Restate the whole of the data verbatim, omitting nothing.

#### Input data
•••••
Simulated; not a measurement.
{"formula": "La7Y", "space_group": "Fm-3m", "property": "orbital make-up of the electronic states", "method": {"name": "r²SCAN, with Löwdin's projections of the states", "program": "our DFT code", "known_error": "In our tests on 61 crystals, our DFT code and VASP agreed within 0.05 eV on a centre and 1 point on a share nine times in ten, but another choice of orbitals often changes a share by 10 to 60% of itself, and typically moves a centre by 0.1 eV, or by 0.3 for an early metal's d and 0.7 for a metal's p."}, "notes": ["Our DFT code projects the states on free atoms' orbitals, made orthogonal by Löwdin's method, and our own script averages over energy, so counts and shares are approximate.", "A shell's centre is the mean energy of the middle 80% of its filled states, over all its element's atoms, and its marks are the means around their 10% and 90% points. Its count includes its share of the bonds, so a formally empty shell has one too.", "Energies are from the Fermi level, and states are counted down to −12 eV, or −17 for La 5d and Y 4d. A shell may have gaps between its marks, so its centre is a mean and needn't be a level. Weight in a distant band can pull a mark far out, and the centre too.", "Densities of states are of both spins, and are converged to about 5%, except beside narrow peaks and in dips. Those at the Fermi level are averaged over about 0.1 eV, so beside a steep edge they take in its tail.", "The rest of the states lies in shells that aren't named, such as most elements' outer s, or in no orbital, as between the atoms. Most metals' empty p shells aren't projected on, so their neighbours' counts and shares take in part of that weight.", "The d shells of La and Y are wide enough to take in part of the neighbours' states, so their weight in the filled states and at the Fermi level can be too high.", "The f shell of La is empty in the free atom, so its count is mixed in from other states, and its weight in the filled states and at the Fermi level depends much on the projection."], "values": {"filled_shells": {"La 5d": {"electrons_per_atom": 2.4, "centre_eV": -0.91, "lower_mark_eV": -1.7, "upper_mark_eV": -0.2}, "La 4f": {"electrons_per_atom": 0.1, "centre_eV": -0.56, "lower_mark_eV": -1.3, "upper_mark_eV": -0.1}, "Y 4d": {"electrons_per_atom": 1.7, "centre_eV": -0.85, "lower_mark_eV": -1.5, "upper_mark_eV": -0.2}}, "states_at_the_fermi_level_per_eV_per_atom": 1.64, "mean_states_per_eV_per_atom_in_ranges_from_the_fermi_level": {"−1.5 to 0 eV": 1.56, "−0.3 to 0 eV": 1.29, "0 to 0.3 eV": 1.65, "0 to 1.5 eV": 1.72}, "shares_at_the_fermi_level_percent": {"La 5d": 71, "Y 4d": 13, "La 4f": 8, "the rest": 8}, "states_at_the_fermi_level_per_eV_per_atom_of_its_element": {"La 5d": 1.34, "La 4f": 0.15, "Y 4d": 1.72}}, "structure": {"cell": {"a": 10.539}, "sites": [["La", "4a", 0, 0, 0], ["La", "24d", 0, 0.25, 0.25], ["Y", "4b", 0.5, 0.5, 0.5]], "relaxed_in": "r²SCAN", "starting_structure": "a calculated one from the Alexandria database"}, "ground_state": {"method": "r²SCAN", "program": "our DFT code", "energy_above_hull_meV_per_atom": 16, "magnetic_order": "none"}, "notes_on_the_results": {"notes": ["Within 1.5 eV of the Fermi level the density of states, per eV and atom and averaged over about 0.1 eV, is highest (2.00) at +1.10 eV. Within 1.5 eV of the Fermi level it is lowest (1.12) at −0.25 eV.", "The remaining notes are on the crystal's structure and ground state.", "An estimate puts this formula's other structure higher. It rests on a stored DFT result in our DFT code's r²SCAN+rVV10, shifted by a fit to the scale of our DFT code's r²SCAN. Only the shift depends on a structure that a learned potential relaxed."]}, "run_times": {"this_property": ["Our DFT code, r²SCAN single point with density of states (8 atoms, 6×6×6 k-mesh, 11×11×11 k-mesh for the density of states): 30 s on 4 vCPUs (AMD EPYC)."]}}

[-5.256, -2.917, 29.195], [-7.082, -5.526, 29.195], [-2.91, 5.171, 29.192], [-4.75, 2.55, 29.193], [-6.572, -0.049, 29.194], [-8.404, -2.63, 29.194], [-1.241, 5.94, 31.174], [-2.58, 8.834, 31.17], [-4.421, 6.234, 31.174], [-6.26, 3.628, 31.179], [-8.091, 1.016, 31.182], [-1.754, 0.444, 31.174], [-3.592, -2.157, 31.184], [-7.598, 6.536, 31.177], [-9.431, 3.918, 31.167], [-3.088, 3.336, 31.176], [-4.93, 0.731, 31.193], [-6.759, -1.869, 31.194], [-8.604, -4.474, 31.172], [-8.263, -0.815, 32.26], [-9.599, 2.079, 32.242], [-2.747, 7.005, 32.244], [-4.587, 4.403, 32.247], [-6.428, 1.792, 32.257], [-8.765, -6.311, 32.238], [-1.917, -1.387, 32.241], [-5.927, 7.301, 32.246], [-7.761, 4.689, 32.24], [-1.41, 4.11, 32.245], [-3.251, 1.507, 32.254], [-5.091, -1.095, 32.27], [-6.925, -3.704, 32.256]]}}], "notes_on_the_results": {"notes": ["in cell 1 the two interfaces together are rich in the semiconductor's anions, as the search could choose among a face's endings and add atoms; a real contact with fewer to draw on could have another barrier", "at electron barriers under 0.16 eV the Fermi level is inside r²SCAN's own conduction band, whose electrons may hold the barrier up", "a negative interface energy may mean that the two crystals gain by reacting, or may come from where a free chemical potential was put in its range. The barrier is that of the arrangements found, and another search could give a different one", "the search could add or remove atoms at the chemical potentials given, as if from a reservoir, and the interface energy includes what that gained; had the two crystals been their only source, with pure elements left over, the same cells would give 0.91 J/m², or less if those elements reacted in turn", "the calculated gap is 0.2 to 0.4 eV narrower than the measured one"]}, "run_times": ["structure search with the learned potential PET-MAD, 3 runs (216 to 331 atoms): 827 to 1,419 s each on 16 vCPUs (Intel Xeon).", "r²SCAN relaxation in our DFT code, 2 runs (253 to 331 atoms): 514 to 538 s each on 60 vCPUs (AMD EPYC, Intel Xeon).", "r²SCAN single point in our DFT code (253 atoms): 1,576 s on 60 vCPUs (AMD EPYC).", "r²SCAN single point in our DFT code (331 atoms): 1,306 s on 60 vCPUs (Intel Xeon)."]}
•••••
#### Solution to this problem
Simulated; not a measurement.
{"formula": "La7Y", "space_group": "Fm-3m", "property": "orbital make-up of the electronic states", "method": {"name": "r²SCAN, with Löwdin's projections of the states", "program": "our DFT code", "known_error": "In our tests on 61 crystals, our DFT code and VASP agreed within 0.05 eV on a centre and 1 point on a share nine times in ten, but another choice of orbitals often changes a share by 10 to 60% of itself, and typically moves a centre by 0.1 eV, or by 0.3 for an early metal's d and 0.7 for a metal's p."}, "notes": ["Our DFT code projects the states on free atoms' orbitals, made orthogonal by Löwdin's method, and our own script averages over energy, so counts and shares are approximate.", "A shell's centre is the mean energy of the middle 80% of its filled states, over all its element's atoms, and its marks are the means around their 10% and 90% points. Its count includes its share of the bonds, so a formally empty shell has one too.", "Energies are from the Fermi level, and states are counted down to −12 eV, or −17 for La 5d and Y 4d. A shell may have gaps between its marks, so its centre is a mean and needn't be a level. Weight in a distant band can pull a mark far out, and the centre too.", "Densities of states are of both spins, and are converged to about 5%, except beside narrow peaks and in dips. Those at the Fermi level are averaged over about 0.1 eV, so beside a steep edge they take in its tail.", "The rest of the states lies in shells that aren't named, such as most elements' outer s, or in no orbital, as between the atoms. Most metals' empty p shells aren't projected on, so their neighbours' counts and shares take in part of that weight.", "The d shells of La and Y are wide enough to take in part of the neighbours' states, so their weight in the filled states and at the Fermi level can be too high.", "The f shell of La is empty in the free atom, so its count is mixed in from other states, and its weight in the filled states and at the Fermi level depends much on the projection."], "values": {"filled_shells": {"La 5d": {"electrons_per_atom": 2.4, "centre_eV": -0.91, "lower_mark_eV": -1.7, "upper_mark_eV": -0.2}, "La 4f": {"electrons_per_atom": 0.1, "centre_eV": -0.56, "lower_mark_eV": -1.3, "upper_mark_eV": -0.1}, "Y 4d": {"electrons_per_atom": 1.7, "centre_eV": -0.85, "lower_mark_eV": -1.5, "upper_mark_eV": -0.2}}, "states_at_the_fermi_level_per_eV_per_atom": 1.64, "mean_states_per_eV_per_atom_in_ranges_from_the_fermi_level": {"−1.5 to 0 eV": 1.56, "−0.3 to 0 eV": 1.29, "0 to 0.3 eV": 1.65, "0 to 1.5 eV": 1.72}, "shares_at_the_fermi_level_percent": {"La 5d": 71, "Y 4d": 13, "La 4f": 8, "the rest": 8}, "states_at_the_fermi_level_per_eV_per_atom_of_its_element": {"La 5d": 1.34, "La 4f": 0.15, "Y 4d": 1.72}}, "structure": {"cell": {"a": 10.539}, "sites": [["La", "4a", 0, 0, 0], ["La", "24d", 0, 0.25, 0.25], ["Y", "4b", 0.5, 0.5, 0.5]], "relaxed_in": "r²SCAN", "starting_structure": "a calculated one from the Alexandria database"}, "ground_state": {"method": "r²SCAN", "program": "our DFT code", "energy_above_hull_meV_per_atom": 16, "magnetic_order": "none"}, "notes_on_the_results": {"notes": ["Within 1.5 eV of the Fermi level the density of states, per eV and atom and averaged over about 0.1 eV, is highest (2.00) at +1.10 eV. Within 1.5 eV of the Fermi level it is lowest (1.12) at −0.25 eV.", "The remaining notes are on the crystal's structure and ground state.", "An estimate puts this formula's other structure higher. It rests on a stored DFT result in our DFT code's r²SCAN+rVV10, shifted by a fit to the scale of our DFT code's r²SCAN. Only the shift depends on a structure that a learned potential relaxed."]}, "run_times": {"this_property": ["Our DFT code, r²SCAN single point with density of states (8 atoms, 6×6×6 k-mesh, 11×11×11 k-mesh for the density of states): 30 s on 4 vCPUs (AMD EPYC)."]}}

[-5.256, -2.917, 29.195], [-7.082, -5.526, 29.195], [-2.91, 5.171, 29.192], [-4.75, 2.55, 29.193], [-6.572, -0.049, 29.194], [-8.404, -2.63, 29.194], [-1.241, 5.94, 31.174], [-2.58, 8.834, 31.17], [-4.421, 6.234, 31.174], [-6.26, 3.628, 31.179], [-8.091, 1.016, 31.182], [-1.754, 0.444, 31.174], [-3.592, -2.157, 31.184], [-7.598, 6.536, 31.177], [-9.431, 3.918, 31.167], [-3.088, 3.336, 31.176], [-4.93, 0.731, 31.193], [-6.759, -1.869, 31.194], [-8.604, -4.474, 31.172], [-8.263, -0.815, 32.26], [-9.599, 2.079, 32.242], [-2.747, 7.005, 32.244], [-4.587, 4.403, 32.247], [-6.428, 1.792, 32.257], [-8.765, -6.311, 32.238], [-1.917, -1.387, 32.241], [-5.927, 7.301, 32.246], [-7.761, 4.689, 32.24], [-1.41, 4.11, 32.245], [-3.251, 1.507, 32.254], [-5.091, -1.095, 32.27], [-6.925, -3.704, 32.256]]}}], "notes_on_the_results": {"notes": ["in cell 1 the two interfaces together are rich in the semiconductor's anions, as the search could choose among a face's endings and add atoms; a real contact with fewer to draw on could have another barrier", "at electron barriers under 0.16 eV the Fermi level is inside r²SCAN's own conduction band, whose electrons may hold the barrier up", "a negative interface energy may mean that the two crystals gain by reacting, or may come from where a free chemical potential was put in its range. The barrier is that of the arrangements found, and another search could give a different one", "the search could add or remove atoms at the chemical potentials given, as if from a reservoir, and the interface energy includes what that gained; had the two crystals been their only source, with pure elements left over, the same cells would give 0.91 J/m², or less if those elements reacted in turn", "the calculated gap is 0.2 to 0.4 eV narrower than the measured one"]}, "run_times": ["structure search with the learned potential PET-MAD, 3 runs (216 to 331 atoms): 827 to 1,419 s each on 16 vCPUs (Intel Xeon).", "r²SCAN relaxation in our DFT code, 2 runs (253 to 331 atoms): 514 to 538 s each on 60 vCPUs (AMD EPYC, Intel Xeon).", "r²SCAN single point in our DFT code (253 atoms): 1,576 s on 60 vCPUs (AMD EPYC).", "r²SCAN single point in our DFT code (331 atoms): 1,306 s on 60 vCPUs (Intel Xeon)."]}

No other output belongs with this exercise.